A handful of architects, all of whom reside on the Mesa, have crafted an ambitious vision for revamping that part of the city. The Mesa Architects, a group of volunteers led by Dennis Thompson, took turns presenting their plans at a community meeting called by the publisher of The Mesa Paper, Alice San Andres-Calleja. The potentially historic meeting took place Friday night, May 29, at Holy Cross Church, which has been serving for the past couple of years as the Mesa’s “town hall” under San Andres-Calleja’s leadership. The unofficial mayor of the Mesa , who promotes bicycling but doesn’t ride a bike, Andres-Calleja received the gift of an enormous red tricycle with a loud horn and huge basket in which to deliver her papers.
Among the features of the so-called Mesa Village Plan that received accolades from the crowd of a few dozen people in attendance was a “pedestrian scramble”-style intersection where Cliff Road meets Meigs Road at the base of Carrillo Hill, with business complexes on all four corners. In this type of intersection, car traffic on all the intersecting streets stops while all waiting pedestrians are given the signal to cross, all at once, even diagonally, to whatever corner they want. Examples of this type of intersection can be seen in Old Town Pasadena and in Santa Maria.

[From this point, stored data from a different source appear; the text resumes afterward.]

Relaxed structures: P63/mmc V2GaC(0001) on Fm-3m Cu(110)

5 cells of V2GaC(0001) on 4 of Cu(110), with [1-100] along [1-10]; the film is strained by +0.1% and −1.9% in the plane and +0.7% along its normal. The learned potential PET-MAD placed the film on the substrate, for up to three pairs of terminations. DFT then relaxed up to 6 Å on each side of the interface, with the rest of the substrate held and the rest of the film rigid, and the same atoms of each slab alone.

The interface (10 C, 40 Cu, 10 Ga and 20 V atoms), relaxed in r2SCAN+rVV10:
80
Lattice="-5.0479 0 0 -2.5239 -7.1388 0 0 0 38.4" pbc="T T F"
Cu -6.306 -5.356 7.308
Cu -3.782 -5.356 7.308
Cu -3.782 -1.787 7.308
Cu -1.258 -1.787 7.308
Cu -5.044 -3.571 8.444
Cu -2.52 -3.571 8.444
Cu -5.044 -0.002 8.444
Cu -2.52 -0.002 8.444
Cu -6.305 -5.354 9.741
Cu -3.781 -5.354 9.741
Cu -3.781 -1.784 9.741
Cu -1.257 -1.784 9.741
Cu -5.046 -3.57 10.976
Cu -2.523 -3.57 10.976
Cu -5.046 0 10.976
Cu -2.523 0 10.976
Cu -6.31 -5.354 12.214
Cu -3.786 -5.354 12.214
Cu -3.786 -1.785 12.214
Cu -1.262 -1.785 12.214
Cu -5.053 -7.136 13.483
Cu -5.054 -3.572 13.484
Cu -2.532 -3.57 13.485
Cu -0.006 0 13.485
Cu -6.323 -5.351 14.743
Cu -3.796 -1.79 14.749
Cu -3.795 -5.357 14.771
Cu -1.274 -1.78 14.758
Cu -5.075 -7.134 15.981
Cu -2.534 -7.138 15.991
Cu -5.067 -3.575 15.982
Cu -2.538 -3.575 15.99
Cu -6.327 -5.344 17.295
Cu -3.807 -1.816 17.291
Cu -1.288 -1.753 17.307
Cu -3.816 -5.368 17.351
Cu -7.563 -7.136 18.45
Cu -2.534 -3.584 18.444
Cu -5.091 -3.539 18.437
Cu -2.583 -0.025 18.432
V -6.355 -5.49 20.325
V -1.335 -2.621 20.423
V -3.842 -1.232 20.381
V -3.852 -6.915 20.492
V -3.849 -4.088 20.473
C -5.55 -6.925 21.503
C -2.979 -5.498 21.506
C -5.543 -4.064 21.503
C -3.007 -2.648 21.511
C -0.47 -1.209 21.506
V -7.193 -6.918 22.616
V -4.697 -5.495 22.634
V -2.148 -4.075 22.621
V -4.683 -2.632 22.625
V -2.165 -1.217 22.631
Ga -3.828 -6.926 24.725
Ga -6.351 -5.5 24.731
Ga -3.828 -4.07 24.725
Ga -1.303 -2.644 24.729
Ga -3.826 -1.215 24.73
V -7.212 -6.925 26.823
V -4.688 -5.497 26.823
V -2.164 -4.07 26.823
V -4.688 -2.642 26.823
V -2.164 -1.214 26.823
C -5.533 -6.925 27.939
C -3.009 -5.497 27.939
C -5.533 -4.069 27.939
C -3.009 -2.642 27.939
C -0.485 -1.214 27.939
V -3.851 -6.926 29.05
V -6.375 -5.498 29.05
V -3.851 -4.07 29.05
V -1.327 -2.642 29.05
V -3.851 -1.214 29.05
Ga -7.21 -6.923 31.146
Ga -4.686 -5.495 31.146
Ga -2.162 -4.068 31.146
Ga -4.686 -2.64 31.146
Ga -2.162 -1.212 31.146

The strained slab of P63/mmc V2GaC(0001) alone (10 C, 10 Ga and 20 V atoms), relaxed in r2SCAN+rVV10:
40
Lattice="-5.0479 0 0 -2.5239 -7.1388 0 0 0 24" pbc="T T F"
V -3.854 -6.929 6.658
V -6.378 -5.501 6.658
V -3.854 -4.073 6.658
V -1.33 -2.645 6.658
V -3.854 -1.218 6.658
C -5.529 -6.927 7.697
C -3.005 -5.499 7.697
C -5.529 -4.072 7.697
C -3.005 -2.644 7.697
C -0.481 -1.216 7.697
V -7.209 -6.926 8.834
V -4.685 -5.498 8.834
V -2.161 -4.07 8.834
V -4.685 -2.642 8.834
V -2.161 -1.214 8.834
Ga -3.826 -6.932 10.942
Ga -6.35 -5.504 10.942
Ga -3.826 -4.076 10.942
Ga -1.302 -2.649 10.942
Ga -3.826 -1.221 10.942
V -7.209 -6.932 13.031
V -4.685 -5.504 13.031
V -2.161 -4.076 13.031
V -4.685 -2.648 13.031
V -2.161 -1.221 13.031
C -5.53 -6.931 14.147
C -3.006 -5.504 14.147
C -5.53 -4.076 14.147
C -3.006 -2.648 14.147
C -0.482 -1.22 14.147
V -3.848 -6.932 15.259
V -6.372 -5.504 15.259
V -3.848 -4.076 15.259
V -1.325 -2.649 15.259
V -3.848 -1.221 15.259
Ga -7.208 -6.93 17.355
Ga -4.684 -5.502 17.355
Ga -2.16 -4.074 17.355
Ga -4.684 -2.646 17.355
Ga -2.16 -1.219 17.355

The interface (10 C, 40 Cu, 10 Ga and 20 V atoms), relaxed in r2SCAN+rVV10:
80
Lattice="-5.0479 0 0 -2.5239 -7.1388 0 0 0 38.4" pbc="T T F"
Cu -6.306 -5.356 7.375
Cu -3.782 -5.356 7.375
Cu -3.782 -1.787 7.375
Cu -1.258 -1.787 7.375
Cu -5.044 -3.571 8.51
Cu -2.52 -3.571 8.51
Cu -5.044 -0.002 8.51
Cu -2.52 -0.002 8.51
Cu -6.305 -5.354 9.807
Cu -3.781 -5.354 9.807
Cu -3.781 -1.784 9.807
Cu -1.257 -1.784 9.807
Cu -5.046 -3.57 11.042
Cu -2.523 -3.57 11.042
Cu -5.046 0 11.042
Cu -2.523 0 11.042
Cu -6.31 -5.354 12.281
Cu -3.786 -5.354 12.281
Cu -3.786 -1.785 12.281
Cu -1.262 -1.785 12.281
Cu -2.518 -3.571 13.55
Cu -5.04 -0.003 13.544
Cu -5.047 -7.136 13.551
Cu -5.044 -3.567 13.55
Cu -6.299 -5.351 14.816
Cu -3.777 -5.359 14.817
Cu -3.771 -1.794 14.817
Cu -1.258 -1.776 14.817
Cu -5.026 -0.003 16.029
Cu -5.04 -7.135 16.071
Cu -5.036 -3.565 16.051
Cu -2.51 -3.576 16.057
Cu -3.758 -5.347 17.334
Cu -1.232 -1.793 17.333
Cu -6.292 -5.351 17.353
Cu -3.768 -1.788 17.351
Cu -2.534 -7.133 18.476
Cu -5.008 -3.634 18.543
Cu -2.482 -3.504 18.547
Cu -2.472 -0.009 18.566
Ga -3.798 -5.647 20.226
Ga -1.265 -1.546 20.214
Ga -6.345 -4.401 20.446
Ga -3.819 -2.803 20.457
Ga -3.87 -0.035 20.511
V -2.208 -5.737 22.485
V -4.71 -4.332 22.489
V -2.186 -2.88 22.495
V -4.734 -1.474 22.481
V -2.177 -0.037 22.477
C -5.562 -5.755 23.582
C -3.036 -4.313 23.598
C -5.559 -2.901 23.597
C -3.039 -1.46 23.583
C -0.513 -0.037 23.593
V -3.882 -5.749 24.707
V -6.401 -4.328 24.704
V -3.88 -2.89 24.702
V -1.357 -1.466 24.707
V -3.88 -0.04 24.694
Ga -2.211 -5.751 26.8
Ga -4.735 -4.324 26.8
Ga -2.211 -2.896 26.8
Ga -4.735 -1.468 26.8
Ga -2.211 -0.04 26.8
V -3.893 -5.75 28.907
V -6.417 -4.323 28.907
V -3.893 -2.895 28.907
V -1.369 -1.467 28.907
V -3.893 -0.039 28.907
C -5.574 -5.75 30.021
C -3.05 -4.323 30.021
C -5.574 -2.895 30.021
C -3.05 -1.467 30.021
C -0.526 -0.039 30.021
V -2.206 -5.753 31.081
V -4.73 -4.325 31.081
V -2.206 -2.897 31.081
V -4.73 -1.469 31.081
V -2.206 -0.042 31.081

The strained slab of P63/mmc V2GaC(0001) alone (10 C, 10 Ga and 20 V atoms), relaxed in r2SCAN+rVV10:
40
Lattice="-5.0479 0 0 -2.5239 -7.1388 0 0 0 24" pbc="T T F"
Ga -3.819 -5.748 6.651
Ga -6.344 -4.32 6.651
Ga -3.819 -2.892 6.651
Ga -1.296 -1.464 6.651
Ga -3.82 -0.037 6.651
V -2.166 -5.751 8.761
V -4.69 -4.324 8.76
V -2.166 -2.896 8.761
V -4.69 -1.468 8.76
V -2.166 -0.04 8.76
C -5.531 -5.751 9.874
C -3.007 -4.323 9.874
C -5.531 -2.895 9.874
C -3.007 -1.467 9.874
C -0.483 -0.04 9.874
V -3.849 -5.75 10.984
V -6.373 -4.323 10.984
V -3.849 -2.895 10.984
V -1.325 -1.467 10.984
V -3.849 -0.039 10.984
Ga -2.176 -5.752 13.074
Ga -4.7 -4.324 13.074
Ga -2.176 -2.896 13.074
Ga -4.7 -1.468 13.074
Ga -2.176 -0.041 13.074
V -3.858 -5.751 15.181
V -6.382 -4.323 15.181
V -3.858 -2.895 15.181
V -1.334 -1.467 15.181
V -3.858 -0.04 15.181
C -5.539 -5.751 16.295
C -3.015 -4.323 16.295
C -5.539 -2.895 16.295
C -3.015 -1.467 16.295
C -0.491 -0.04 16.295
V -2.171 -5.753 17.355
V -4.695 -4.325 17.355
V -2.171 -2.897 17.355
V -4.695 -1.47 17.355
V -2.171 -0.042 17.355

The Mesa Architects, as they called themselves, also presented detailed sketches of a Cliff Drive rendered more pleasant for non-automotive traffic. Bike lanes would be added, sidewalks would be widened and shielded from the street by a planted parkway, and intersections would be narrowed to make it easier for pedestrians to cross. As it is, Cliff Drive is so hard to cross that half of the MTD buses come one from one direction and half come from the other to serve people on either side of the street, presenters said; if it were easier to cross, bus service to the Mesa would effectively double in frequency.
Oohs and aahs as well as applause greeted the architects plans for making a public plaza out of short frontage road parallel to Cliff Drive, which now hosts some 30 parking places in front of the Rose Cafe and other businesses. Architects said that the business owners were ambivalent, liking the idea of more outdoor seating and visibility but concerned about the loss of parking places in front. One audience member registered dissent, suggesting that the parking lot behind the businesses – where most of the parking is – might be a better place for a plaza since it was more shielded from traffic. A fancy plaza could be planned for ten years down the road, but a simple, low-budget version “could be done next month practically,” the architects said.
A seven-mile loop trail around the Mesa, through its neighborhoods and numerous parks, was on the architects’ wish list, though about five percent of it, they said, would require public access through private property. Three or four additional beach overlooks along the route, as well as beach access from La Mesa Park, were sketched in. “In a neighborhood like ours, if you can’t walk over and look at the beach you’re missing something,” explained architect John Kelly. Other hoped-for items were zoning for corner groceries for the Mesa’s outermost neighborhoods; covered bus stops a few yards further from traffic; the reopening of the branch post-office; and a community center, possibly at the old Lighthouse School.
The crowd cheered the idea of opening a small branch library. “We know there’s now money for a branch library now,” Thompson said, but they are hoping to get their plans incorporated into the City of Santa Barbara’s General Plan, which is currently in the process of being updated for the next 20 years.
In addition to drafting plans, the architects have been consulting with key city employees, from the librarian to transportation engineers and MTD officials. In addition to Thompson and Kelley, the Mesa Architects group includes Jim Bell, Jeff King, Derrik Eichelberger, Tom Morrison, David Van Hoy, and Chris Cottrell.